In this context, we are primarily concerned with multi-level or network marketing. While there are certainly some specialized problems and techniques unique to this type of marketing, we must not forget that the key word is "marketing." And marketing means selling. Ultimately, all expenses, cash flow, taxes, and profits of your downline, your upline, the parent company and yourself depend on selling the product or service. That is not quite true, especially in starting, for there is invested capital that can be lost.
The point is that there is no other source of income to take care of all those items. Product or service must be sold. It is a matter of survival.
Of course, there are other important considerations, such as recruiting and motivating your downline. Isn't that also selling? You sell the prospect the idea, the concept; you sell him or her the opportunity. No doubt about it, the ability to sell, to persuade, is of crucial importance.
Instinctively we all know this. It is one reason prospects are often reluctant to accept your attempts to help them have better lives. They feel inadequate at selling and know or at least suspect that salesmanship will be required if they are to succeed.
The bad news is that most people really can't sell. The reason is that they believe they can't, and such belief is self-fulfilling. To sell one needs to be confident and self-assured.
The good news is that confidence and self-assurance can be acquired. Not only that, the techniques and skills of good salesmanship can be taught and can be learned. For some it may not be easy, but for all, it's worth it. We can all pursue happiness more effectively when we are better able to sell. Not just products and services, but our opinions, our attitudes, our personalities.
To improve your skills, I suggest starting at a public library or a good book store. Ask the librarian or the clerk to direct you to books on salesmanship, motivation, and advertising. Books by Zig Ziglar, Ted Nicholas, or Jay Abraham are powerful. Especially appropriate would be "Multi-Level Money: The Complete Guide to Generating, Closing, and Working with All the Prospects You Need to Make Real Money Every Month in Network Marketing," by Dr. Jeffrey Lant. (Dr. Lant's address is PO Box 38-2767, Cambridge, MA 02238.)
Never forget that your prospect or your customer wants to know "What's in it for me?" He or she doesn't really care so much about the features you know are important as about the benefits those features will bestow. Always stress the benefits.
Good salespeople like people and are liked by people. It's easy for them to make friends. They have ability to ease tensions of human relationships, to help smooth the way for others. Indeed, they like to help others; they like to solve problems. They especially love it when the product or service they sell is important in solving those problems, and they are never motivated only by the need to close the sale for profit. They really want the sales event to be a true win-win situation.
Our entire economy depends on sales. Good salespeople make the country work!
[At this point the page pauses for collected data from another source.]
Al 7.083 3.718 1.754
N 0.184 6.759 1.765
Al 2.059 6.759 1.76
N 5.209 6.759 1.768
Al 7.084 6.76 1.76
N 2.687 0.677 3.522
Al 4.576 0.676 3.526
N 7.713 0.677 3.522
Al 9.602 0.677 3.521
N 2.689 3.718 3.517
Al 4.575 3.718 3.521
N 7.711 3.718 3.515
Al 9.599 3.718 3.507
N 2.687 6.759 3.523
Al 4.576 6.759 3.526
N 7.713 6.759 3.522
Al 9.602 6.758 3.522
N 0.175 2.206 4.374
Al 2.063 2.2 4.386
N 5.2 2.199 4.39
Al 7.087 2.199 4.384
N 0.175 5.23 4.375
Al 2.063 5.236 4.386
N 5.2 5.236 4.39
Al 7.087 5.236 4.384
N 0.172 8.28 4.384
Al 2.059 8.28 4.387
N 5.204 8.28 4.39
Al 7.093 8.28 4.39
N 2.701 2.206 6.146
N 7.722 2.201 6.142
Al 9.598 2.21 6.129
N 2.701 5.23 6.146
N 7.722 5.235 6.142
Al 9.598 5.226 6.13
N 2.703 8.28 6.143
Al 4.575 8.28 6.149
Al 4.574 2.204 6.151
Al 4.574 5.232 6.152
N 7.723 8.28 6.155
Al 9.603 8.28 6.151
N 0.193 0.699 6.928
N 0.193 6.737 6.928
Al 2.09 0.679 6.979
N 5.182 0.68 6.983
Al 7.092 0.683 6.984
N 0.159 3.718 6.996
Al 2.07 3.718 6.997
N 5.194 3.718 6.998
Al 7.101 3.718 6.995
Al 2.09 6.757 6.979
N 5.182 6.756 6.983
Al 7.092 6.752 6.984
Al 0.232 0.699 8.76
N 2.154 0.666 8.844
Al 5.281 0.697 8.833
N 7.165 0.709 8.832
Al 0.247 3.718 8.849
Al 5.279 3.718 8.849
N 7.194 3.718 8.846
Al 0.232 6.737 8.76
Al 5.281 6.738 8.833
N 7.165 6.727 8.832
N 2.154 6.77 8.844
N 2.152 3.718 8.851
N 9.567 8.28 9.392
Al 7.746 8.28 9.62
Al 2.767 2.193 9.689
N 4.643 2.201 9.696
Al 7.804 2.2 9.692
N 9.689 2.186 9.701
Al 2.767 5.243 9.689
N 4.643 5.235 9.696
Al 7.804 5.236 9.692
N 9.689 5.25 9.701
Al 2.859 8.28 9.654
N 4.723 8.28 9.667
N 7.166 2.218 11.444
N 7.166 5.218 11.444
Y 0.263 8.28 11.413
N 7.241 8.28 11.446
Al 0.262 2.234 11.479
N 2.155 2.186 11.46
Al 5.296 2.215 11.452
Al 0.262 5.202 11.479
Al 5.296 5.221 11.452
N 2.155 5.25 11.46
N 2.442 8.28 11.452
Al 5.304 8.28 11.455
Al 2.767 3.718 12.338
N 4.654 3.718 12.339
Al 7.806 3.718 12.338
Al 2.86 6.739 12.349
N 4.739 6.74 12.349
Al 2.86 9.822 12.349
N 4.739 9.821 12.349
N 9.694 3.718 12.352
Al 7.752 6.72 12.363
Al 7.752 9.841 12.363
N 9.599 0.865 12.462
N 9.599 6.571 12.462
Al 0.256 3.718 14.115
N 2.149 3.718 14.097
Al 5.288 3.718 14.095
N 7.182 3.718 14.097
Al 0.258 6.718 14.147
N 2.157 6.756 14.087
Al 5.298 6.756 14.119
N 7.17 6.758 14.128
Al 0.258 9.842 14.147
N 2.157 9.805 14.087
Al 5.297 9.805 14.119
N 7.17 9.803 14.128
Al 2.774 2.201 14.98
N 4.662 2.202 14.981
Al 7.806 2.202 14.989
N 9.693 2.221 15.03
Al 2.774 5.235 14.98
N 4.662 5.234 14.981
Al 7.806 5.234 14.989
N 9.693 5.215 15.03
Al 2.77 8.28 14.972
N 4.659 8.28 14.977
Al 7.808 8.28 14.983
N 9.704 8.28 14.978
N 2.157 2.198 16.738
Al 5.289 2.2 16.736
N 7.178 2.2 16.742
N 2.157 5.238 16.738
Al 5.289 5.236 16.736
N 7.178 5.235 16.742
Al 0.265 8.28 16.741
N 2.155 8.28 16.73
Al 5.291 8.28 16.732
N 7.183 8.28 16.738
Al 0.268 2.206 16.766
Al 0.267 5.23 16.766
Al 2.782 3.718 17.615
N 4.668 3.718 17.614
Al 7.804 3.718 17.62
N 9.692 3.718 17.642
Al 2.78 6.761 17.609
N 4.669 6.76 17.609
Al 7.804 6.758 17.613
N 9.694 6.761 17.618
Al 2.78 9.8 17.609
N 4.669 9.8 17.608
Al 7.804 9.802 17.612
N 9.694 9.799 17.618
Al 0.266 3.718 19.386
N 2.157 3.718 19.371
Al 5.29 3.718 19.369
N 7.18 3.718 19.374
Al 0.265 6.761 19.373
N 2.157 6.76 19.365
Al 5.291 6.76 19.365
N 7.182 6.759 19.368
Al 0.265 9.799 19.372
N 2.157 9.8 19.365
Al 5.291 9.801 19.365
N 7.182 9.801 19.368

Relaxed structures from a DFT study of B on Ta's site in Ta2O5 (C2/c)

They can include metastable forms and reference structures, such as a clean host or a free molecule. Learned potentials proposed many of the starting structures, and made any amorphous part.

A periodic cell (BO120Ta47), relaxed in r2SCAN:
168
Lattice="-12.8228 0 -0.0563 -3.7247 7.3006 -10.7666 -3.7247 -7.3006 -10.7666" pbc="T T T"
O -17.921 -0.431 -20.876
O -7.748 0.547 -19.858
O -10.563 -0.365 -19.532
B -19.255 1.057 -19.515
O -13.076 0.298 -19.028
O -16.034 -0.299 -18.729
O -18.636 0.367 -18.317
O -12.089 -2.088 -18.171
Ta -16.609 1.252 -17.69
Ta -10.242 -1.207 -17.591
Ta -13.052 1.273 -17.461
O -14.842 1.921 -17.451
Ta -6.69 -1.231 -17.422
O -8.472 -0.535 -17.444
O -17.678 -2.091 -16.911
O -11.244 0.361 -16.865
O -17.668 2.762 -16.875
O -13.754 -0.275 -16.396
O -7.348 -2.736 -16.29
O -7.342 2.144 -16.325
O -16.698 0.256 -16.082
O -10.249 -2.175 -16.019
O -10.218 2.729 -16.03
O -12.751 -2.77 -15.489
O -6.35 -0.361 -15.473
O -12.738 2.098 -15.498
Ta -17.305 -1.212 -14.956
Ta -17.334 3.637 -14.963
Ta -10.894 -3.671 -14.905
O -15.527 -1.928 -14.851
Ta -10.893 1.236 -14.924
O -15.552 2.934 -14.857
O -9.121 -4.366 -14.79
Ta -13.757 -1.191 -14.827
O -9.127 0.507 -14.819
Ta -13.781 3.636 -14.76
Ta -7.326 -3.676 -14.713
Ta -7.344 1.196 -14.745
O -11.913 -0.327 -14.203
O -5.513 2.087 -14.152
O -11.932 4.534 -14.171
O -5.484 -2.791 -14.136
O -14.418 0.291 -13.677
O -7.995 -2.161 -13.613
O -8.023 2.697 -13.614
O -14.451 5.133 -13.646
O -14.437 -4.646 -13.532
O -17.312 -5.152 -13.38
O -10.908 -2.67 -13.354
O -17.305 -0.27 -13.37
O -17.331 4.594 -13.382
O -10.914 2.18 -13.34
O -13.415 -2.03 -12.863
O -6.983 -4.529 -12.763
O -6.979 0.349 -12.79
O -13.423 2.789 -12.816
O -7.015 5.201 -12.788
Ta -11.482 -1.118 -12.26
Ta -11.577 -6.091 -12.222
Ta -5.13 -3.664 -12.186
Ta -5.155 1.243 -12.209
O -16.198 1.938 -12.171
Ta -11.593 3.69 -12.23
Ta -5.193 6.083 -12.205
O -9.808 -5.382 -12.12
Ta -14.278 -3.483 -12.103
O -16.143 -3.058 -12.064
O -9.729 -0.439 -12.136
Ta -14.424 1.23 -12.088
O -9.809 4.377 -12.135
Ta -14.497 6.12 -12.085
Ta -8.009 -6.07 -12.026
Ta -7.963 -1.206 -12.042
Ta -8.034 3.658 -12.044
O -12.67 -4.543 -11.456
O -6.133 -2.096 -11.458
O -12.572 0.375 -11.519
O -6.185 2.778 -11.463
O -12.623 5.228 -11.469
O -15.071 -0.305 -10.984
O -15.118 4.587 -10.974
O -8.656 -2.684 -10.94
O -8.696 2.166 -10.917
O -8.689 7.025 -10.924
O -11.58 -2.121 -10.739
O -11.587 2.721 -10.661
O -11.633 -7.017 -10.625
O -5.117 -4.654 -10.628
O -5.146 0.279 -10.633
O -5.166 5.133 -10.626
O -7.661 -5.203 -10.1
O -14.112 -2.852 -10.137
O -7.65 -0.337 -10.093
O -14.095 2.075 -10.14
O -7.681 4.521 -10.096
O -14.633 -6.341 -9.947
Ta -12.247 1.206 -9.557
Ta -5.735 -6.146 -9.483
O -10.418 -4.332 -9.489
Ta -12.204 -3.647 -9.528
Ta -5.811 -1.213 -9.509
O -10.472 0.493 -9.458
Ta -5.843 3.629 -9.513
Ta -12.249 6.048 -9.546
Ta -8.643 -3.67 -9.374
O -4.043 -1.948 -9.424
Ta -15.097 -1.237 -9.387
Ta -8.691 1.192 -9.351
O -4.072 2.907 -9.435
Ta -15.119 3.621 -9.406
O -10.475 5.377 -9.438
Ta -8.681 6.077 -9.349
O -6.824 -2.755 -8.777
O -13.278 -0.331 -8.826
O -6.858 2.086 -8.77
O -13.284 4.508 -8.819
O -12.972 -5.062 -8.609
O -15.678 -4.823 -8.321
O -9.336 -2.14 -8.248
O -2.959 0.246 -8.22
O -9.367 2.689 -8.225
O -2.991 5.086 -8.21
O -12.153 -2.57 -8.023
O -12.251 2.164 -7.984
O -5.884 -5.12 -7.946
O -5.82 -0.261 -7.931
O -5.851 4.586 -7.938
O -14.727 -2.157 -7.494
O -14.762 2.76 -7.452
O -8.342 -4.48 -7.412
O -8.337 0.353 -7.404
Ta -12.887 -1.184 -6.87
Ta -12.932 3.659 -6.866
Ta -2.895 -3.74 -6.754
Ta -6.463 -3.61 -6.843
O -4.668 -2.974 -6.798
Ta -6.508 1.24 -6.82
O -11.154 4.368 -6.772
Ta -9.358 -1.199 -6.678
O -11.127 -0.453 -6.735
Ta -2.958 1.228 -6.651
O -4.73 1.946 -6.736
Ta -9.376 3.668 -6.664
O -7.508 -2.068 -6.083
O -13.945 0.342 -6.133
O -7.532 2.78 -6.075

Relaxed structures: CoNi7SiGe7

Biaxial strain was applied to CoNi7SiGe7 in the (100) plane. Positive strain is tensile. Indices refer to the conventional cell of the ordered crystal (Cm). The atoms and the rest of the lattice relaxed, so that the only stress is the imposed one.

CoNi7SiGe7 (Cm), +0.75% biaxial strain in the (100) plane, relaxed in PBEsol (VASP):
{"group": "Cm", "cell": {"a": 10.5, "b": 6.819, "c": 5.8, "beta": 90.01}, "sites": [["Co", "2a", 0.3715, 0, 0.1959], ["Ge", "2a", 0.0274, 0, 0.9139], ["Ge", "2a", 0.0311, 0.5, 0.915], ["Ge", "2a", 0.2794, 0.5, 0.5894], ["Ge", "4b", 0.2208, 0.2451, 0.0884], ["Ge", "4b", 0.4682, 0.2466, 0.4146], ["Ni", "2a", 0.1216, 0, 0.3179], ["Ni", "2a", 0.1232, 0.5, 0.3069], ["Ni", "2a", 0.3707, 0.5, 0.1914], ["Ni", "4b", 0.1306, 0.242, 0.6892], ["Ni", "4b", 0.3763, 0.2419, 0.805], ["Si", "2a", 0.2834, 0, 0.5754]]}

CoNi7SiGe7 (Cm), +1.5% biaxial strain in the (100) plane, relaxed in PBEsol (VASP):
{"group": "Cm", "cell": {"a": 10.417, "b": 6.87, "c": 5.844, "beta": 90.01}, "sites": [["Co", "2a", 0.3716, 0, 0.8027], ["Ge", "2a", 0.027, 0, 0.0864], ["Ge", "2a", 0.0309, 0.5, 0.0853], ["Ge", "2a", 0.2788, 0.5, 0.4102], ["Ge", "4b", 0.2212, 0.245, 0.9114], ["Ge", "4b", 0.4685, 0.2464, 0.5858], ["Ni", "2a", 0.1216, 0, 0.6832], ["Ni", "2a", 0.1234, 0.5, 0.695], ["Ni", "2a", 0.3709, 0.5, 0.8068], ["Ni", "4b", 0.1303, 0.2419, 0.3095], ["Ni", "4b", 0.3763, 0.2419, 0.1965], ["Si", "2a", 0.2831, 0, 0.4242]]}

CoNi7SiGe7 (Cm), +2.25% biaxial strain in the (100) plane, relaxed in PBEsol (VASP):
{"group": "Cm", "cell": {"a": 10.338, "b": 6.921, "c": 5.887, "beta": 90.03}, "sites": [["Co", "2a", 0.3717, 0, 0.8012], ["Ge", "2a", 0.0265, 0, 0.0866], ["Ge", "2a", 0.0306, 0.5, 0.0856], ["Ge", "2a", 0.2782, 0.5, 0.4097], ["Ge", "4b", 0.2217, 0.2449, 0.9111], ["Ge", "4b", 0.4689, 0.2462, 0.5861], ["Ni", "2a", 0.1215, 0, 0.6845], ["Ni", "2a", 0.1236, 0.5, 0.6971], ["Ni", "2a", 0.3711, 0.5, 0.8047], ["Ni", "4b", 0.1301, 0.2416, 0.3081], ["Ni", "4b", 0.3763, 0.2419, 0.1981], ["Si", "2a", 0.2828, 0, 0.4238]]}

CoNi7SiGe7 (Cm), +2.25% biaxial strain in the (100) plane, other dimensions held, relaxed in PBEsol (VASP):
{"group": "Cm", "cell": {"a": 10.589, "b": 6.921, "c": 5.887, "beta": 90.04}, "sites": [["Co", "2a", 0.372, 0, 0.1984], ["Ge", "2a", 0.0262, 0, 0.914], ["Ge", "2a", 0.0298, 0.5, 0.9153], ["Ge", "2a", 0.278, 0.5, 0.5894], ["Ge", "4b", 0.2222, 0.2449, 0.0884], ["Ge", "4b", 0.4693, 0.2463, 0.4145], ["Ni", "2a", 0.1224, 0, 0.3162], ["Ni", "2a", 0.1239, 0.5, 0.3039], ["Ni", "2a", 0.3715, 0.5, 0.1941], ["Ni", "4b", 0.1299, 0.2415, 0.6913], ["Ni", "4b", 0.3755, 0.2415, 0.8025], ["Si", "2a", 0.2825, 0, 0.5752]]}

Nd 12.173 -7.34 -14.909
Nd 16.212 -5.369 -14.897
Nd 10.352 -3.38 -14.9
Nd 14.183 -1.508 -14.871
Nd 14.189 -10.396 -14.778
Nd 7.251 -5.336 -14.781
Nd 19.291 -3.469 -14.787
Nd 12.313 1.613 -14.771
Re 8.801 -8.842 -13.689
Re 8.826 0.027 -13.695
Re 17.641 -0.025 -13.688
O 12.412 -11.5 -13.339
O 9.674 -10.508 -13.269
O 7.132 -9.687 -13.267
O 4.409 -8.819 -13.3
O 13.297 -8.684 -13.308
O 10.482 -7.991 -13.254
O 7.972 -7.148 -13.261
O 5.273 -6.089 -13.34
O 8.966 -4.438 -13.326
O 17.698 -4.403 -13.33
O 6.136 -3.576 -13.338
O 12.335 -2.7 -13.261
O 9.688 -1.652 -13.27
O 18.514 -1.688 -13.258
O 15.965 -0.942 -13.282
O 7.166 -0.847 -13.277
O 13.237 -0.017 -13.312
O 19.313 0.84 -13.271
O 16.767 1.638 -13.273
O 7.983 1.698 -13.269
O 11.977 -5.644 -13.189
O 14.939 -4.116 -13.242
O 10.51 0.87 -13.247
Re 4.436 -4.416 -12.932
Re 13.15 -4.278 -12.851
Nd 11.65 -9.704 -11.837
Nd 6.016 -7.885 -11.844
Nd 9.755 -6.045 -11.786
Nd 7.945 -2.816 -11.843
Nd 16.775 -2.841 -11.805
Nd 11.612 -0.825 -11.774
Nd 14.838 0.905 -11.816
Nd 9.744 2.815 -11.785
Nd 14.89 -8.004 -11.698
Re 4.403 -4.392 -10.725
Re 13.212 -4.347 -10.66
Re 13.25 4.411 -10.7
O 1.695 -7.963 -10.397
O 10.512 -7.977 -10.374
O 7.989 -7.146 -10.398
O 14.073 -6.067 -10.361
O 8.807 -4.42 -10.356
O 9.686 -1.678 -10.39
O 18.496 -1.697 -10.397
O 7.154 -0.866 -10.403
O 15.976 -0.862 -10.404
O 19.331 0.841 -10.4
O 10.504 0.861 -10.365
O 7.976 1.679 -10.389
O 16.797 1.671 -10.392
O 13.234 -8.842 -10.32
O 5.256 -6.073 -10.304
O 2.737 -5.27 -10.275
O 11.549 -5.255 -10.275
O 14.927 -3.557 -10.296
O 6.06 -3.529 -10.312
O 3.468 -2.723 -10.309
O 13.245 0.014 -10.332
O 14.097 2.732 -10.279
O 11.568 3.569 -10.271
O 20.39 3.564 -10.326
O 8.827 4.425 -10.333
O 12.378 -2.699 -10.245
Re 8.833 -8.837 -9.98
Re 8.816 -0.008 -9.967
Re 17.651 -0.005 -9.974
Nd 7.218 -5.345 -8.876
Nd 5.332 -1.589 -8.871
Nd 7.228 3.496 -8.866
Nd 16.065 3.492 -8.861
Nd 10.43 5.338 -8.857
Nd 12.315 -7.226 -8.848
Nd 10.392 -3.499 -8.845
Nd 14.184 -1.572 -8.842
Nd 12.33 1.606 -8.842
Re 8.816 -0.002 -7.765
Re 17.666 0.006 -7.768
O 5.252 -6.103 -7.417
O 14.091 -6.091 -7.45
O 2.723 -5.259 -7.41
O 11.556 -5.265 -7.421
O 8.805 -4.438 -7.391
O 6.097 -3.566 -7.431
O 14.921 -3.557 -7.436
O 3.567 -2.744 -7.414
O 12.385 -2.734 -7.442
O 4.409 -0.012 -7.388
O 13.252 0.006 -7.381
O 10.501 0.844 -7.369
O 16.816 1.685 -7.367
O 14.102 2.728 -7.372
O 11.579 3.561 -7.368
O 8.829 4.419 -7.393
O 17.667 4.418 -7.399
O 14.918 5.252 -7.376
O 12.404 6.074 -7.369
O 9.689 7.161 -7.363
O 9.661 -1.69 -7.344
O 7.135 -0.851 -7.341
O 15.979 -0.838 -7.326
O 7.974 1.682 -7.342
Re 4.437 -4.416 -6.994
Re 13.24 -4.41 -7.018
Re 13.255 4.401 -6.921
Nd 7.894 6.03 -5.954
Nd 9.733 -6.023 -5.913

Relaxed point defects in NiO2 (P-3m1)

Each is one defect in a periodic cell, named by the atoms that it adds and removes. Nearby atoms may have rearranged, and its site needn't be the most stable one. Unless it was free, the lattice is the bulk crystal's, which may come from another functional.

N in place of one O atom (NNi24O47, charge +1), loosely relaxed in HSE06:
72
Lattice="-8.3156 -4.801 0 0 -9.6021 0 -5.5438 0 8.6697" pbc="T T T"
Ni -8.323 -9.593 0.046
Ni -5.54 -9.588 0.03
Ni -2.781 -9.596 0.049
Ni -6.936 -7.21 0.031
Ni -4.177 -7.19 0.03
Ni -5.549 -4.795 0.047
Ni -2.79 -4.787 0.029
Ni -4.152 -2.39 0.029
Ni -1.394 -2.409 0.031
Ni -6.898 -11.976 0.072
Ni -1.432 -7.175 0.073
Ni -8.322 -4.837 0.077
N -8.323 -12.794 0.84
O -6.917 -10.381 0.971
O -4.159 -10.393 0.956
O -8.323 -8.004 0.957
O -5.55 -7.996 0.955
O -2.803 -7.984 0.976
O -6.932 -5.622 0.975
O -4.171 -5.591 0.955
O -1.414 -5.579 0.972
O -5.527 -3.183 0.974
O -2.78 -3.195 0.955
O -1.396 -0.82 0.976
O -9.681 -13.604 3.378
O -8.309 -11.221 3.375
O -5.534 -11.207 3.396
O -9.697 -8.807 3.397
O -6.92 -8.806 3.396
O -4.15 -8.806 3.397
O -8.308 -6.41 3.397
O -5.537 -6.408 3.397
O -2.766 -6.405 3.398
O -6.933 -4.002 3.377
O -4.15 -4.005 3.399
O -2.763 -1.608 3.397
Ni -9.695 -12.008 4.313
Ni -8.308 -9.606 4.312
Ni -5.536 -9.606 4.322
Ni -9.695 -7.208 4.323
Ni -6.922 -7.207 4.323
Ni -4.151 -7.206 4.324
Ni -8.307 -4.808 4.314
Ni -5.535 -4.807 4.314
Ni -2.765 -4.805 4.325
Ni -6.922 -2.406 4.312
Ni -4.149 -2.406 4.323
Ni -2.767 -0.006 4.313
O -11.077 -12.808 5.241
O -9.692 -10.41 5.24
O -6.924 -10.411 5.239
O -11.081 -8.006 5.249
O -8.307 -8.016 5.245
O -5.537 -8.006 5.249
O -9.691 -5.602 5.241
O -6.924 -5.602 5.243
O -4.16 -5.601 5.247
O -8.309 -3.206 5.238
O -5.541 -3.204 5.24
O -4.143 -0.798 5.245
O -12.494 -13.591 7.819
O -11.077 -11.188 7.772
O -8.315 -11.189 7.781
O -12.483 -8.806 7.778
O -9.698 -8.796 7.78
O -6.922 -8.789 7.821
O -11.1 -6.389 7.78
O -8.341 -6.387 7.772
O -5.551 -6.412 7.819
O -9.717 -3.994 7.778
O -6.933 -4.004 7.777
O -5.55 -1.613 7.776

N in place of one O atom (NNi24O47, atomic moments summing to 0.8 μB), loosely relaxed in HSE06:
72
Lattice="-8.3156 -4.801 0 0 -9.6021 0 -5.5438 0 8.6697" pbc="T T T"
Ni -6.911 -11.994 0.015
Ni -8.319 -9.61 0.009
Ni -5.539 -9.603 0.001
Ni -2.775 -9.608 0.01
Ni -6.934 -7.216 0.002
Ni -4.169 -7.202 0.002
Ni -1.411 -7.193 0.014
Ni -8.319 -4.833 0.016
Ni -5.548 -4.807 0.01
Ni -2.783 -4.802 0.001
Ni -4.153 -2.4 0.002
Ni -1.388 -2.415 0.002
N -8.319 -12.807 0.84
O -6.922 -10.397 0.934
O -4.158 -10.404 0.928
O -8.319 -8.013 0.927
O -5.548 -8.007 0.932
O -2.789 -8 0.933
O -6.931 -5.622 0.936
O -4.165 -5.603 0.928
O -1.401 -5.596 0.934
O -5.534 -3.2 0.933
O -2.776 -3.206 0.932
O -1.392 -0.82 0.935
O -9.693 -13.606 3.397
O -8.313 -11.215 3.397
O -5.541 -11.208 3.403
O -9.7 -8.808 3.403
O -6.926 -8.808 3.403
O -4.155 -8.807 3.402
O -8.313 -6.408 3.404
O -5.541 -6.408 3.402
O -2.769 -6.408 3.404
O -6.933 -4.004 3.397
O -4.155 -4.006 3.404
O -2.769 -1.607 3.403
Ni -9.699 -12.008 4.327
Ni -8.314 -9.608 4.323
Ni -5.54 -9.607 4.326
Ni -9.699 -7.208 4.327
Ni -6.926 -7.207 4.327
Ni -4.156 -7.207 4.327
Ni -8.313 -4.807 4.326
Ni -5.542 -4.807 4.323
Ni -2.769 -4.807 4.327
Ni -6.927 -2.406 4.327
Ni -4.156 -2.406 4.327
Ni -2.77 -0.005 4.322
O -11.086 -12.808 5.249
O -9.698 -10.407 5.249
O -6.928 -10.407 5.249
O -8.313 -8.011 5.249
O -9.701 -5.605 5.248
O -6.928 -5.606 5.25
O -4.16 -5.604 5.25
O -5.543 -3.207 5.249
O -4.152 -0.802 5.249
O -11.086 -8.007 5.251
O -5.542 -8.007 5.251
O -8.314 -3.206 5.251
O -11.056 -11.19 7.733
O -8.311 -11.205 7.748
O -12.475 -8.816 7.747
O -9.697 -8.803 7.748
O -11.097 -6.404 7.748
O -8.353 -6.388 7.734
O -9.712 -4.003 7.749
O -6.933 -4.015 7.747
O -5.546 -1.644 7.734
O -12.482 -13.606 7.768
O -6.927 -8.805 7.768
O -5.546 -6.414 7.765

N in place of one O atom (NNi24O47, charge -1), loosely relaxed in HSE06:
72
Lattice="-8.3156 -4.801 0 0 -9.6021 0 -5.5438 0 8.6697" pbc="T T T"
Ni -4.155 -11.995 0.002
Ni -5.537 -9.603 0.002
Ni -2.766 -9.598 0.003
Ni -6.937 -7.209 0.001
Ni -4.162 -7.193 0.002
Ni -5.552 -4.797 0.003
Ni -2.782 -4.803 0.002
Ni -0.002 -4.81 0.002
Ni -1.382 -2.407 0.001
N -8.319 -12.802 0.943
O -6.927 -10.399 0.926
O -4.152 -10.397 0.929
O -8.318 -8.01 0.929
O -5.545 -8.001 0.939
O -2.779 -7.999 0.926
O -6.932 -5.607 0.924
O -4.168 -5.596 0.93
O -1.393 -5.597 0.927
O -5.54 -3.197 0.925
O -2.774 -3.201 0.939
O -1.387 -0.806 0.925
O -9.702 -13.605 3.408
O -8.313 -11.202 3.408
O -5.541 -11.203 3.412
O -9.701 -8.802 3.413
O -6.927 -8.801 3.412
O -4.159 -8.802 3.412
O -8.315 -6.404 3.411
O -5.542 -6.404 3.412
O -2.772 -6.401 3.411
O -6.926 -4.004 3.41
O -4.155 -4.002 3.414
O -2.772 -1.602 3.414
Ni -9.7 -12.003 4.331
Ni -11.086 -9.603 4.336
Ni -8.314 -9.602 4.333
Ni -5.543 -9.602 4.335
Ni -9.701 -7.202 4.336
Ni -6.929 -7.202 4.335
Ni -4.158 -7.202 4.335
Ni -8.315 -4.802 4.331
Ni -5.542 -4.803 4.335
Ni -6.928 -2.402 4.332
Ni -4.158 -2.402 4.337
Ni -2.773 -0.001 4.333
O -11.085 -12.803 5.255
O -9.698 -10.403 5.254
O -6.931 -10.404 5.256
O -11.087 -8.002 5.26
O -8.315 -8.001 5.258
O -5.544 -8.002 5.259
O -9.703 -5.598 5.254
O -6.931 -5.601 5.256
O -4.156 -5.602 5.259
O -8.316 -3.201 5.253
O -5.546 -3.203 5.256
O -4.159 -0.8 5.259
O -11.024 -11.167 7.719
O -8.304 -11.201 7.746
O -12.47 -8.815 7.747
O -9.695 -8.792 7.747
O -11.101 -6.401 7.747
O -8.38 -6.366 7.719
O -9.71 -3.992 7.747
O -6.936 -4.013 7.747
O -5.544 -1.676 7.717
O -12.483 -13.598 7.751
O -6.922 -8.796 7.751
O -5.545 -6.413 7.751
Ni -12.485 -12.008 8.665
Ni -5.545 -9.591 8.665
Ni -6.923 -7.206 8.666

The kind of salesmanship we are talking about is not hyperbolic nor pressured. It is persuasion based on the benefits the buyer will enjoy. The customer must be pleased and must remain satisfied that the decision to purchase was a good one. And if his conviction wavers, there should be no question about a prompt and cheerful refund.
One rule I have found valuable in business, whether multi-level or otherwise, is this: "Do unto others as you would have them do unto you."